In the current situation, it is certain that the Joint List will not be invited by Blue & White to support a minority government from outside (like Rabin’s 1992 government was), to say nothing of actually joining the coalition. Beyond Gantz’s pre-election pledge that he would not be party to any such deal, even flying in the face of such a promise cannot give him, arithmetically, the 61 seats he needs. Therefore, if Lieberman’s call for a National Unity Government, with or without the participation of Yisrael Beitenu, is actually realized, then the Joint List could become the lead party of opposition. However, the hope of the slate’s leader, MK Ayman Odeh (Hadash) expressed before the election – apparently based on a the assumption that the electoral arithmetic would somehow enable Blue & White’s Gantz to become the next prime minister – that the Joint List could help “overthrow the right-wing government,” as well as “preventing racism, annexation and the destruction of democracy”; these hopes appear today to be even further away from realization than they have been in the past.

For a National Unity Government in which Blue & White and the Likud (with or even without Netanyahu as the latter’s head – depending on whether and even when he is indicted on three counts of corruption) does not bode well for the Arab-Palestinian minority within Israel and probably even less so for the Palestinians in the occupied West Bank and Gaza.
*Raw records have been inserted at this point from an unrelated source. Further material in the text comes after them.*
| formula | space group | theory | elastic constant C13 [GPa] | elastic constant C33 [GPa] | elastic constant C44 [GPa] | Poisson's ratio (Hill average) | longitudinal speed of sound in a polycrystal [km/s] | transverse speed of sound in a polycrystal [km/s] |
|---|---|---|---|---|---|---|---|---|
| MgHgSn2P4 | I-4 | r2SCAN | 51.73 | 89.67 | 42.30 | 0.293 | 4.684 | 2.532 |
| ScIn3C3 | P63/mmc | PBEsol | 59.47 | 181.0 | 72.04 | 0.254 | 5.793 | 3.329 |
| MgZn3SeTe3 | No. 156 | PBEsol | 29.50 | 94.80 | 14.41 | 0.325 | 3.796 | 1.934 |
| BaGa2HfO6 | No. 148 | PBEsol | 48.07 | 163.0 | 25.97 | 0.311 | 5.256 | 2.754 |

DFT results

r2SCAN+rVV10 gives CsMn₄PSe₃ [Amm2] a calculated least direct gap of 1.38 eV.
r2SCANh gives HfW₂O₈ [P3̄m1] a calculated least direct gap of 5.18 eV, a calculated band gap with spin-orbit coupling of 4.98 eV, a density of 6.14 g/cm³ and an energy above competing phases of 44 meV/atom.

Simulation summary

With PBEsol+DMFT, we obtain for AlNiRuMn in No. 216 a largest lasting moment of a d shell in the paramagnet of 3.395 μB and a largest instantaneous moment of a d shell of 3.594 μB.
Calculations on LaMg4Ca3 in No. 123 with PBEsol yield a density of states within about 0.2 eV of the Fermi level of 1.035 states/eV per atom, a shear modulus (Hill average) of 10.72 GPa, a Young's modulus (Hill average) of 28.51 GPa, an elastic constant C11 of 31.10 GPa, an elastic constant C12 of 28.26 GPa and an elastic constant C13 of 25.87 GPa.
With r2SCAN, we obtain for H substituting for O (4-fold site) in Ba2UCuO6 in I4/m (1 in 18) a substitution energy of 3.54 eV.
With HSE06, we obtain for BaMnAl3 in Pm-3m (remark: doubtful) a density of states within about 0.4 eV of the Fermi level of 0.272 states/eV per atom.
With PET-MAD-S 1.6+D3(BJ) (machine-learned potential), we obtain for Zn2Si2PSb3 in No. 5 a shear modulus (Hill average) of 36.57 GPa, a Young's modulus (Hill average) of 91.67 GPa, a highest zone-centre vibration of the computed cell of 433.4 cm⁻¹, a Poisson's ratio (Hill average) of 0.253, a longitudinal speed of sound in a polycrystal of 4.745 km/s and a transverse speed of sound in a polycrystal of 2.728 km/s.
With r2SCAN, we obtain for a Ge substitutional on Ga in GaSc3CN in No. 164 (sublattice concentration 1/6) a substitution energy of -0.51 eV.
Calculations on CrSi in P4/nmm with vdW-DF-cx yield a density of states within about 0.4 eV of the Fermi level of 0.472 states/eV per atom.
With HSE06, we obtain for the neutral F interstitial in Sn2GeSiO8 in No. 44 (supercell size: 36 atoms) a largest shift of a host atom of 1.315 Å.
Calculations on Zn4La in No. 63 with PBEsol yield a density of states within about 0.4 eV of the Fermi level of 0.599 states/eV per atom.
Calculations on Ca6SeTe5 in No. 12 with PET-OMat-S (machine-learned potential) yield an energy of formation of -1.71 eV per atom.
Calculations on a S substitutional on O (site 4 of 4) in ZnK2Si2O6 in No. 20 (sublattice concentration 1/24) with r2SCAN (remark: doubtful: the cell isn't fully relaxed) yield a substitution energy of 2.74 eV.
Calculations on the (11-20) facet of Bi2Sr3 in No. 164 (film 14.1 angstroms in thickness) with HSE06 yield an electron affinity of 2.97 eV.
Calculations on ScKSeTe in No. 160 with LDA (remark: doubtful: it includes the strain energy of another functional's geometry) yield an energy of formation of -1.45 eV per atom.
Calculations on GaNiIrMg in No. 216 with HSE12 yield a density of states within about 0.4 eV of the Fermi level of 0.295 states/eV per atom.
With HSE06, we obtain for ZnNiBe6 in No. 166 (remark: doubtful: it includes the strain energy of another functional's geometry) an energy of formation of -0.06 eV per atom.
With PBEsol, we obtain for a Ti substitutional on Zn in stannite-type ZnCu2SiTe4 (sublattice concentration 1/5) (remark: doubtful: the moment doesn't fit the electron count, so bands are partly filled on this k-mesh) a net spin moment of the cell of 1.249 μB and a largest spin moment on one atom of 1.057 μB.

La2NiGa (space group Amm2, orthorhombic) was studied in OFR2, where its near-Fermi-level density of states (DOS, window half-width ≈ 0.2 eV) equals 1.018 states/eV per atom and its ⟨vF⟩ equals 2.647 10⁵ m/s. Within HSE06, ScHfPtZn (space group P4mm, tetragonal) (remark: doubtful) is found to have a near-Fermi-level density of states (DOS, window half-width ≈ 0.2 eV) of 0.328 states/eV per atom and a ⟨vF⟩ of 5.517 10⁵ m/s. Ga3AlN2As2 (space group Cm, monoclinic) was studied in PBEsol+SOC, where its near-Fermi-level density of states (DOS, window half-width ≈ 0.2 eV) equals 0.130 states/eV per atom. Within HSE06, HfTiNb8 (space group Cmmm, orthorhombic) (+4.5% biaxial strain in the (010) plane) is found to have a near-Fermi-level density of states (DOS, window half-width ≈ 0.2 eV) of 1.084 states/eV per atom. Within optB88-vdW, Ca4AuZn (space group P4/mmm, tetragonal) is found to have a near-Fermi-level density of states (DOS, window half-width ≈ 0.2 eV) of 0.904 states/eV per atom. Within r²SCAN, MgZrIrCo (space group F-43m, cubic) is found to have a near-Fermi-level density of states (DOS, window half-width ≈ 0.2 eV) of 0.264 states/eV per atom and a ⟨vF⟩ of 3.363 10⁵ m/s. Si2CGe (space group Fmm2) (-0.8% uniaxial strain along [001]) was studied in r²SCAN, where its near-Fermi-level density of states (DOS, window half-width ≈ 0.2 eV) equals 0.033 states/eV per atom, its strain energy Es equals 0.567 meV atom⁻¹ and its uniaxial tensile stress (negative in compression) equals -1.431 GPa. Within LDA, VIr2Rh (space group P4/mmm, tetragonal) (-2% biaxial strain in the (110) plane) is found to have a near-Fermi-level density of states (DOS, window half-width ≈ 0.2 eV) of 0.527 states/eV per atom, a ⟨vF⟩ of 5.063 10⁵ m/s, a strain energy Es of 26.87 meV atom⁻¹ and an average in-plane stress (tensile positive) of -16.56 GPa. Sr2AlO4 (space group I4/mmm, tetragonal) was studied in WC (remark: doubtful: the average over energy may be far from the value at the Fermi level itself, and can even change the other way), where its near-Fermi-level density of states (DOS, window half-width ≈ 0.2 eV) equals 1.045 states/eV per atom. Within r2SCAN+SOC, Zr3Ru (space group Immm) is found to have a near-Fermi-level density of states (DOS, window half-width ≈ 0.2 eV) of 0.923 states/eV per atom and a ⟨vF⟩ of 3.381 10⁵ m/s. Ca2PdPt (space group Fm-3m, cubic) was studied in HSE06, where its near-Fermi-level density of states (DOS, window half-width ≈ 0.2 eV) equals 0.232 states/eV per atom. Within rSCAN, Hf3MoN (space group Pm-3m, cubic) is found to have a near-Fermi-level density of states (DOS, window half-width ≈ 0.2 eV) of 0.488 states/eV per atom.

Calculated properties

## Cs2AuCdO [P21/m], (010) surface, 4.9 Å film
HSEsol results
remark: doubtful: this k-mesh is coarse for a metal
E_vac − E_VBM: 3.02 eV

## rutile O₂Ru
MACE-MPA-0 (machine-learned potential) results
E_form: -1.17 eV per atom
experimental value: formation enthalpy = -305 kJ/mol (tetragonal, 298 K)

## CdK₂S₄Sn [C2, monoclinic]
PBEsol results
E_form: -0.87 eV per atom

## O₁₂TaY₆ [R3̄, rhombohedral]
LDA results
remark: doubtful: it includes the strain energy of another functional's geometry
E_form: -3.76 eV per atom

## rock-salt CTa [Fm3̄m, cubic], Al dopant on a Ta site, 1 in 16
PBEsol results
N(E) within ~0.4 eV of EF: 0.321 states/eV per atom

## CdMg₂S₂Se [Cmc2₁, orthorhombic], (010)-oriented surface, 10.7 Å film
PBEsol results
computed minimum direct band gap: 2.346 eV

## BC₁₁Mo₄Si₄Ta₄ [P3m1, trigonal]
HSE12s results
N(E) within ~0.4 eV of EF: 0.327 states/eV per atom

## CdSSe₂Zn₂ [I4̄m2, tetragonal], (100)-oriented surface, 10.0 Å film
HSE06 results
computed band-gap energy: 2.48 eV

## IrTi₃ [Fm3̄m, cubic], (110)-oriented surface, 11.0 Å film
r2SCAN+SOC results
surface energy: 2.15 J m-2

## hexagonal Si₂V, (112̄0)-oriented surface, 5.3 Å film
PBEsol results
electron work function: 4.38 eV
experimental value: Si2V (P6222): work function = 3.2 eV (298 K)

## cinnabar-type HgSe, B dopant on a Hg site, 8.33% B
rVV10 results
computed HOMO-LUMO gap: 0.000 eV

## CdI2-type NiO₂
evGW0@r2SCAN results
computed largest Eg near the Fermi energy: 2.410 eV
computed HOMO-LUMO gap: 2.410 eV

## monoclinic AlNbO4 [C2/m]
PBEsol results
volume: 11.8 Å3/atom

## AuPd₂Zr₂ [Cmcm, orthorhombic], (001)-oriented surface, 7.3 Å film
r2SCAN results
surface energy: 1.51 J m-2

## LiNiH3 [Pm-3m], O substituting for H, 1 in 24
LDA results
N(E) within ~0.4 eV of EF: 0.160 states/eV per atom

## Ba₃O₉Sc₂Zr [P3̄m1, trigonal]
LDA results
N(E) within ~0.4 eV of EF: 0.813 states/eV per atom

## Sr2MnO3F [P4/nmm]
MACE-MPA-0 (machine-learned potential) results
remark: not the ground state
K0: 92 GPa

## Cd5SeTe4 [I-4m2], (100) surface, 6.8 Å film
PBEsol results
surface energy: 0.30 J m-2

## ZrRuSi [P21/m]
r2SCAN+rVV10 results
volume: 16.0 Å3/atom
experimental value: ZrRuSi (P-62m): volume = 15.78 Å³/atom (diffraction)

## Ge₂SiSn [Amm2, orthorhombic]
HSE12 results
computed largest Eg near the Fermi energy: 0.719 eV
computed HOMO-LUMO gap: 0.719 eV

## AsLi₃SSe₃ [Cm, monoclinic]
PBEsol results
volume: 22.4 Å3/atom

## CuNi₃Sb₄Sr₂ [C222, orthorhombic], Pt dopant on a Ni site (5-fold site), 1 in 9
MS1 results
N(E) within ~0.4 eV of EF: 0.459 states/eV per atom

## Ag₃Au₃Mg₂ [Immm, orthorhombic], (010)-oriented surface, 9.6 Å film
PET-OMat-S (machine-learned potential) results
surface energy: 0.68 J m-2

## Al₂In₂N₃P [Pm, monoclinic], neutral In antisite on the Al site (site 2 of 4), 32-atom cell, from the pure elements
LDA results
remark: doubtful: it includes the strain energy of another functional's geometry
formation enthalpy: 2.68 eV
DFT results

| Formula | Symmetry | Functional | Result | expt. |
|---|---|---|---|---|
| SrLaPd2P2 | #164 | r2SCAN | permittivity at 633 nm (ε1) 4.2; permittivity at 633 nm (ε2) 8.2 | - |
| Rb4KNp3O12 | #139 | r2SCAN+U | electrons per atom (filled shells, Np 5f) 3.6; band centre from the valence band top (filled shells, Np 5f) -1.58 eV; electrons per atom (filled shells, O 2p) 4.6; band centre from the valence band top (filled shells, O 2p) -2.05 eV | - |
| ZnGa6Sn | #123 | r2SCAN | mean Bader charge (Zn) 0.09 e; mean Bader charge (Ga) -0.03 e; mean Bader charge (Sn) 0.08 e | - |
| Zn5In | #65 | r2SCAN | colour CIELAB (L*) 92; colour CIELAB (a*) 6; colour CIELAB (b*) 0.00; colour CIELAB (C*) 6 | - |
| iron distannide | #70 | r2SCAN | site moments (Fe) 2.66 μB | FeSn2 (C16 (CuAl2 type), I4/mcm): ordered moment = 1.64 μB (for Fe, 5 K) |
| La3GdO4Cl4 | #25 | r2SCAN | largest spin moment within a sphere 6.86 μB | - |
| ScRh6SiP3 | #174 | r2SCAN | field gradient Vzz (Sc) -0.66 ×10²¹ V/m²; field gradient's asymmetry (Sc) 0.00; quadrupole coupling size (Sc) 3.50 MHz; highest NQR line (Sc) 0.750 MHz; field gradient Vzz (Si) -0.29 ×10²¹ V/m²; field gradient's asymmetry (Si) 0.00 | - |
| Cs3NaZn2Cl8 | #164 | r2SCAN+rVV10 | electron density of states mass 0.43 m_e; effective density of conduction states at 300 K 7.1e+18 per cm³; distance to the next conduction band 0.88 eV; hole mass 7.3 m_e; hole density of states mass 8.8 m_e; effective density of valence states at 300 K 6.5e+20 per cm³ | - |
| NiCoFeF6 | #102 | r2SCAN+U | volume 11.7 Å³ per atom | - |
| ScVP | Pnma | r2SCAN | states at the Fermi level per eV per atom of its element (Sc 3d) 0.55; states at the Fermi level per eV per atom of its element (V 3d) 0.81; states at the Fermi level per eV per atom of its element (P 3p) 0.048 | - |
| CH4O2N2 | #19 | r2SCAN+rVV10 | electron density of states mass 3.9 m_e; effective density of conduction states at 300 K 1.9e+20 per cm³; distance to the next conduction band 0.00 eV; hole mass 4.4 m_e; hole density of states mass 6.5 m_e; effective density of valence states at 300 K 4.2e+20 per cm³ | - |
| Ce3Ni6Si2 | #229 | r2SCAN | plasma frequency 1.28 eV; rms Fermi velocity 0.99 ×10⁵ m/s; resistivity times mean free path 33.5 ×10⁻¹⁶ Ω m²; spin polarisation of current 80 % | - |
Simulation summary

1. Nb2TiVO8 (Cmmm), (010) surface, 10.0 Å film: r2SCAN density of states within about 0.2 eV of the Fermi energy 0.122 states/eV per atom, spin polarization near E_F 98.29 %, maximum site-projected spin moment 1.827 μ_B
2. CuGa3P2Te2 (P-4m2): r2SCAN volume per atom 23.6 A^3/atom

Computed values

the Sr5N2Se2 (110) surface (C2/m) (thickness t = 9.2 Å) was studied in DFT-LDA, where its electron affinity χ equals 3.19 eV.

Ti substituting for In (site 2 of 3) in In3Ga5P7Sb (Pm) (1 in 6) was studied in TPSSh, where its calculated largest energy gap near the Fermi level equals 0.922 eV, its calculated occupied-unoccupied gap equals 0.922 eV, its total magnetic moment per cell equals 1 μB and its maximum local spin moment equals 0.787 μB.

Within optB86b-vdW, Ti2W2AlC3 (P63mc) is found to have an average DOS within approximately ±0.4 eV of the Fermi level of 0.292 states/eV per atom.

Within r²SCAN, the (001) surface of ScBiO4 (P2/c) (5.3 Å film) is found to have an ionization energy of 7.31 eV.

Crystal  Case  Theory  Remark  Initial-state contribution to the O 1s binding energy shift from the average over O atoms in the defect-free film [eV]  O 1s BE shift (initial state only, same atom, defective minus pristine) [eV]
InGaZnO4 quenched into the amorphous state at 270 K ps⁻¹  O atom (bonded to 2 In and 2 Ga; 3.30 Å from the defect) at an O vacancy holding two H (charge +2; as one H on metal and a hydroxyl; the missing O was bonded to 1 In, 1 Ga and 2 Zn; nearest metals Ga at 1.8 Å, Zn at 2.1 Å, In at 2.3 Å, Zn at 2.5 Å and Zn at 3.3 Å)  r2SCAN  not checked against measurements; a learned potential made the glass; without the cell's charged background, about 0.2 eV higher per unit of positive charge; with the core hole its sign may differ  0.27  -0.28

Three of the first four MKs from Blue & White (Benny Gantz, Gabi Ashkenazi and Moshe Ya’alon) are former Chiefs of Staff of the Israel military, replete with credentials for leading brutal asymmetrical military campaigns against Palestinians (Ashkenazi was Chief of Staff during Operation Cast Lead; Ya’alon was Minister of Defense and Gantz was Chief of Staff during Operation Protective Edge), of which they personally bragged in the course of the recent electoral campaign; and the fourth MK, Yair Lapid, an ardent national secularist has said “We’re not looking for a happy marriage with the Palestinians, but for a divorce agreement we can live with.” Furthermore, as part of a future peace agreement, Lapid has said Palestinians would have to recognize that the large West Bank settlement blocs of Ariel, Gush Etzion and Ma’aleh Adumim would remain within the State of Israel; so much for a negotiated settlement with the Palestinian Authority.

So while the much anticipated possibility of toppling Netanyahu and the right-wing political factions could have, in MK Yousef Jabareen’s view, constituted one step further along the path to gaining rights for Arab-Palestinian citizens of Israel, and might have possibly strengthened the determination to establish a Palestinian state, in the post-election political chaos that appears to be heading towards a severe governmental crisis, one probably far beyond that which we are now witnessing, such progress appears very remote. What’s more, the dangers within Israel, given today’s volatile regional and global situation, may converge with those emanating from other theaters, near and far, and ignite a general conflagration the results of which we dread to imagine.